Union Labor Life Insurance Co. has agreed to pay $20 million in a settlement with the U.S. Department of Labor for allegedly setting its own compensation for managing a pension-fund account in violation of the Employee Retirement Income Security Act.
At issue in the case was “Separate Account J” (better known as “J for Jobs”), a ULLICO annuity that funds loans to construction projects that use unionized labor. All investors in the account are ERISA-covered pension plans, and under the federal law, the plans must establish the fees paid to investment managers.
ULLICO failed to properly disclose its compensation and receive approval from plan fiduciaries for funds taken directly from the investment account, the Labor Department charged. But a DoL spokesman told CFO.com the linchpin of the case was that the company allegedly kept millions of dollars in fees from third-party loan applicants who failed to go forward with loans, even though the plans that invested in the annuity assumed virtually all the risk of funding those loans. The money consisted of loan-commitment fees, construction-administration fees, and lender-inspection fees.

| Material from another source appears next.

{"compound": "tetragonal Cu2GaBS4", "space_group": "I-42m", "method": "hybrid DFT (HSE06)", "theoretical bandgap [eV]": 1.89}
{"compound": "NiAs-type IrSn", "space_group": "P63/mmc", "system": "+0.5% biaxial strain in the (11-20) plane", "method": "SOGGA", "theoretical bandgap [eV]": 0.00}
{"compound": "MgC2", "space_group": "P42/mnm", "system": "+1.6% biaxial strain in the (110) plane, other dimensions held", "method": "hybrid DFT (HSE06)", "theoretical bandgap [eV]": 3.90}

Under the settlement, ULLICO will pay back nearly $16.7 million to benefit plans that invested in J for Jobs. It also must pay $3.3 million to an escrow account to cover additional civil penalties and excise taxes resulting from the alleged ERISA violations.

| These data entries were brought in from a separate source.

PBEsol run on CGe7 in No. 156 finished: ΘD (elastic) = 366.8 K
PET-OMAD-S (machine-learned potential) run on InB3P3Sb in No. 160 finished: formation energy from the elements = 0.1 eV per atom
MEAM (force field) run on CrMn2Ni in No. 225, +2.4% equibiaxial strain in (001) finished: V/N = 12 A^3/atom
r2SCAN run on coesite (silicon(IV) oxide) in No. 15 finished: shortest Si–X distance (X in the first shell) = 1.600 Å, longest Si–neighbour distance in the first coordination sphere = 1.624 Å
MS2 run on Sc2RuNi in Fm-3m finished: computed band-gap energy = 0.0 eV
SCC-DFTB (tight binding) run on hexagonal diamond elemental silicon, shear strain of +3% between the [1-100] and [0001] directions (remark: without LO-TO splitting) finished: highest Γ-point phonon frequency = 509 cm⁻¹ [experimental value: unstrained Si (4-layer polytype, P63/mmc): highest zone-centre phonon 516 cm⁻¹ (powder, Raman at room temperature)]
AM05 run on LaZrCu2Sb2 in No. 164, using the LaZrPd2Sb2 cell parameters finished: computed band-gap energy = 0.0 eV
r2SCAN run on GaAlPAs in No. 160, uniaxial ε_[0001] = -3%, ε⊥ = 0 finished: average distance from each atom to its closest neighbor = 2.359 Å, shortest As–X distance (X in the first shell) = 2.406 Å, longest As–neighbour distance in the first coordination sphere = 2.410 Å
PBEsol run on SrZnInAl2 in Imm2 finished: vL (polycrystal) = 4.787 km/s, aggregate shear-wave velocity VS = 2.916 km/s, ΘD (elastic) = 342.2 K
PBEsol run on Co2Zn2Si in No. 164 finished: lowest zone-center optical phonon frequency (negative if imaginary) = 146.9 cm⁻¹, phonon contribution to the basal-plane electrical resistivity at room temperature = 12.33 μΩ cm, phonon-limited electrical resistivity ρc at room temperature = 24.96 μΩ cm, e-ph coupling constant = 0.229, electron mean free path at room temperature = 8.339 nm
HSE06 run on Nb2MoRu9 in No. 164 finished: formation energy from the elements = -0.1 eV per atom
rev-vdW-DF2 run on Zr3C2 in R-3m, on the lattice of Ta3C2 finished: density of electronic states g(E) within roughly 0.2 eV on either side of the Fermi level = 0.430 states/eV per atom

In addition to handling plan investments in J for Jobs, ULLICO was a fiduciary of the fund. “Self-dealing by pension fiduciaries at the expense of workers’ retirement plans cannot be tolerated,” says Secretary of Labor Elaine Chao. “This $20 million settlement is a loud and clear message to all plan fiduciaries that they will be held accountable when their actions are detrimental to workers’ benefit plans.”
ULLICO settled the case without admitting any wrongdoing, a stance it reinforced in a press release. “This settlement is about a good faith disagreement over whether legitimate, reasonable and customary fees were sufficiently disclosed. We think they were; the Department disagreed,” the company’s CEO, Mark Singleton, said in the release.

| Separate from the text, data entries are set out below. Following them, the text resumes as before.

Calculated properties

Task: estimate the SCAN result for titanium monoxide (P-6m2) (remark: doubtful).
Answer: DOS near E$_{F}$ (about ±0.2 eV) 0.024 states/eV per atom

Q: What does MS2 give for W$_{4}$N$_{3}$ (I4/mmm)?
A: The DOS near E$_{F}$ (about ±0.2 eV) is 0.664 states/eV per atom.

Task: estimate the LDA result for rock-salt NbC (Fm-3m) (on the lattice of NbN).
Answer: DOS near E$_{F}$ (about ±0.2 eV) 0.354 states/eV per atom

Q: What does r²SCAN give for Ag3Cu3Al2 (R-3m)?
A: The DOS near E$_{F}$ (about ±0.2 eV) is 0.263 states/eV per atom.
Simulation summary

## PbTiBa<sub>2</sub>O<sub>6</sub> in #99
MACE-MPA-0 (machine-learned potential) results
remark: without LO-TO splitting
highest optical phonon frequency at Γ: 685 cm^-1

## Sc<sub>4</sub>YN<sub>5</sub> in #166, +0.8% biaxial strain in the (10-10) plane
PET-MAD-S 1.6 (machine-learned potential) results
energy difference ΔE with respect to the unstrained lattice: 2.039 meV/atom
mean in-plane stress σ<sub>∥</sub> (positive = tensile): 3.363 GPa

## MoW<sub>3</sub>Se<sub>4</sub>Te<sub>4</sub> in #6, -2.4% uniaxial strain along [100]
HSE06@PBE results
theoretical bandgap energy: 1.28 eV

## TaZrMoS<sub>6</sub>, ultrathin sheet, on the lattice of MoZrTaSe6
PBEsol results
remark: doubtful
spin polarisation of the electronic states near the Fermi level: 8.77 %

The settlement permanently bars ULLICO from retaining compensation from any source in connection with Separate Account J without advance disclosure of the compensation and approval by appropriate independent plan fiduciaries. The order also broadly bars the company from exercising any unilateral discretionary authority over the compensation it receives as a fiduciary or service provider to ERISA-covered benefit plans, according to the DoL.